The Friese-Greene Club – Tonight, two of the club's themes this month combine, with French director-actress Catherine Breillat starring with Marlon Brando in Bernardo Bertolucci's controversial erotic drama The Last Tango in Paris. Tomorrow, there's some new guy, a Star Wars: The Force Awakens actor named Max Von Sydow, playing a game of chess against Death in Ingmar Bergman's The Seventh Seal. Friday has more Bertolucci, his 1970 Italian political thriller Il Conformista. Saturday's Terry Gilliam movie is his unsung 2013 effort The Zero Theorem, which fans view to be a final entry in a trilogy of Orwellian films by Gilliam, Brazil and 12 Monkeys being the other two. And Sunday has the original conspiracy theory thriller, John Frankenheimer's The Manchurian Candidate, starring Frank Sinatra, Laurence Harvey, Janet Leigh and a very terrifying Angela Lansbury. Next Wednesday is a directorial effort from Breillat, 2001's Fat Girl, in which two teenage sisters explore their sexuality. Shows are at 8pm. The FGC is down an alley next to the under-renovation Queen's Park Imperial Hotel on Sukhumvit Soi 22. For more details, check the club's Facebook page.


19th Thai Short Film and Video Festival – The Thai Film Archive and Thai Film Foundation's annual short-film extravaganza opens at 5.30pm tomorrow at the Bangkok Art and Culture Center. Selected from more than 500 entries from around the world, the program is a daunting thing to get your head around. Don't think too hard. Just do what I do – show up, sit down, shut up and take it all in as best you can. The highlights are many, with the broadest appeal coming from the selections from the Clermont-Ferrand International Short Film Festival, which is the biggest and best short-film showcase in the world. Many Oscar-winning entries have come out of that festival. Other widely appealing shorts can be found in the International Competition slots and the S-Express, which has films from Indonesia, Singapore, Malaysia and the Philippines.
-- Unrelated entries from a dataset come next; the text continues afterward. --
{"formula": "amorphous SiO2 with 4.1 OH per nm²", "case": "reaction [C2H3O2]* + Mo(PhEt)2 → [C2H3O2]Mo(PhEt)* + PhEt (Mo(PhEt)2 = bis(ethylbenzene)molybdenum) at a full inhibitor layer of acetic acid (bound by AcOH + OH* → C2H3O2* + H2O; 3.4 per nm²), 1.45 nm² cell", "xc": "optB88-vdW//r2SCAN+rVV10", "remark": "not checked against measurements; one patch of a glass that a learned potential made; the slab has a lower form", "energy change of reaction from isolated reactants to adsorbed products [eV]": -0.01}
{"formula": "the reaction Mo((CH3)3CN)(N(CH3)2)2* → Mo(N(CH3)2)2* + (CH3)3CN* on Mo(321)", "xc": "rev-vdW-DF2", "remark": "this method puts whole depositions too far uphill", "reaction energy with each species adsorbed separately [eV]": -0.81}
{"formula": "elementary step Me-amd_ads + HCOOH_ads → HMe-amd_ads + HCOO_ads on the (0001) facet of Ru", "case": "HMe-amd: N,N'-dimethylacetamidine, Me-amd: N,N'-dimethylacetamidinate", "xc": "r2SCAN+rVV10//rev-vdW-DF2", "remark": "not checked against measurements", "reaction energy with each species adsorbed separately [eV]": -0.82}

At the PBEsol level, Sr2In [I4/mmm] shows a cell volume per atom of 39 Å³/atom.
At the r2SCAN+rVV10 level, In₂S₃ [Pbcn] shows a cell volume per atom of 21 Å³/atom. When In2S3 (R-3c) is measured, the volume is 21.83 Å³/atom (diffraction).
According to r2SCAN, NaHg [P4/mmm] has a cell volume per atom of 25 Å³/atom. Measurements on NaHg (Cmcm) find a volume of 25.26 Å³/atom (diffraction).
At the r2SCAN level, MgPd₂Zn [P4/mmm] shows a cell volume per atom of 15 Å³/atom.
At the r2SCAN+rVV10 level, K₄Na₄Ni₃Ga₄ [P3̄m1] shows a cell volume per atom of 33 Å³/atom.
According to r2SCAN, Pd₂CuSb [Fm3̄m] has a cell volume per atom of 16 Å³/atom.
According to r2SCAN, Zr₂Cu₂Ga [P4/mbm] has a cell volume per atom of 17 Å³/atom.
According to r2SCAN, Si₂ON₂ [Cmc2₁] has a cell volume per atom of 12 Å³/atom. Measurements on it find a volume of 11.82 Å³/atom (diffraction).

Crystal & Symmetry & System & Theory & Result \\
\hline
Sr3WO6 & R-3 & Ta substituting for W (site 1 of 2), 1 in 4 & hybrid DFT (HSE06) & calculated largest Eg near the Fermi energy 4.338 eV; calculated energy gap between occupied and unoccupied states 0.466 eV; net magnetic moment of the simulation cell (spin only) 1 μB; max. atomic spin moment ms 0.148 μB \\
Ti5TaIr2 & P-4m2 & neutral Ti vacancy (site 1 of 2), 32-atom cell & DFT (r2SCAN) & mean radial displacement of the defect's first coordination shell (positive outward) -0.015 Å; maximum atomic displacement in the host lattice 0.319 Å \\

First-principles data

Q: What does r2SCAN give for an O atom (bonded to 2 In and 1 Ga at 1.84 to 2.11 Å) in low-density amorphous structure of InGaZnO4 at 5.24 grams per cubic centimetre (defect-free quenched configuration #5) (remark: such values missed their lab check; a learned potential made the glass)?
A: The ¹⁷O QCC (C_Q) is 4.87 MHz and the EFG asymmetry parameter η is 0.29.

The Queer Program is something the festival organizers are quite fond of, and rightly so. They additionally have a special program this year called "Out of Place", which is a selection of expat-friendly stories about foreigners and their misadventures in foreign countries. That's all in addition to the usual selections of Thai shorts, youth and student films, documentaries, animation and experimental entries. The fest runs until August 23, with weekday screenings starting at 5.30pm and then a full slate on Saturdays and Sundays, starting from 11am. Please note that the BACC is closed on Mondays, so no fest that day. Shows are in the BACC's fifth-floor auditorium as well as a smaller improvised space on the fourth floor. Admission is free. For the schedule and further details, please check the festival's Facebook page.


Alliance Française – There is no free French film tonight because of Her Majesty the Queen's Birthday and the Mother's Day public holiday (which is why movies in the malls are opening a day earlier this week), but the Alliance is back open for movies next Wednesday with a special event, which brings actress Irene Jacob to Bangkok for a "meet the artist" session with Polish auteur Krzysztof Kieslowski's arthouse drama Rouge (Red), which is part of his influential Three Colors trilogy. The show and talk are at 7.30pm on Wednesday, August 19 at the Alliance.

1 comment:

  1. I think the title should be The Man Before UNCLE as the organisation doesn't yet exist other than a gleam in Hugh Grant's eye and a throwaway line at the end. Which kind of defeats the purpose. I found it very disappointing and the leads lack of any chemistry made them bland and predictable. The series was conceived as television's answer to James Bond yet the film is a sub-par spy drama we've seen a dozen times. Even Get Smart was better.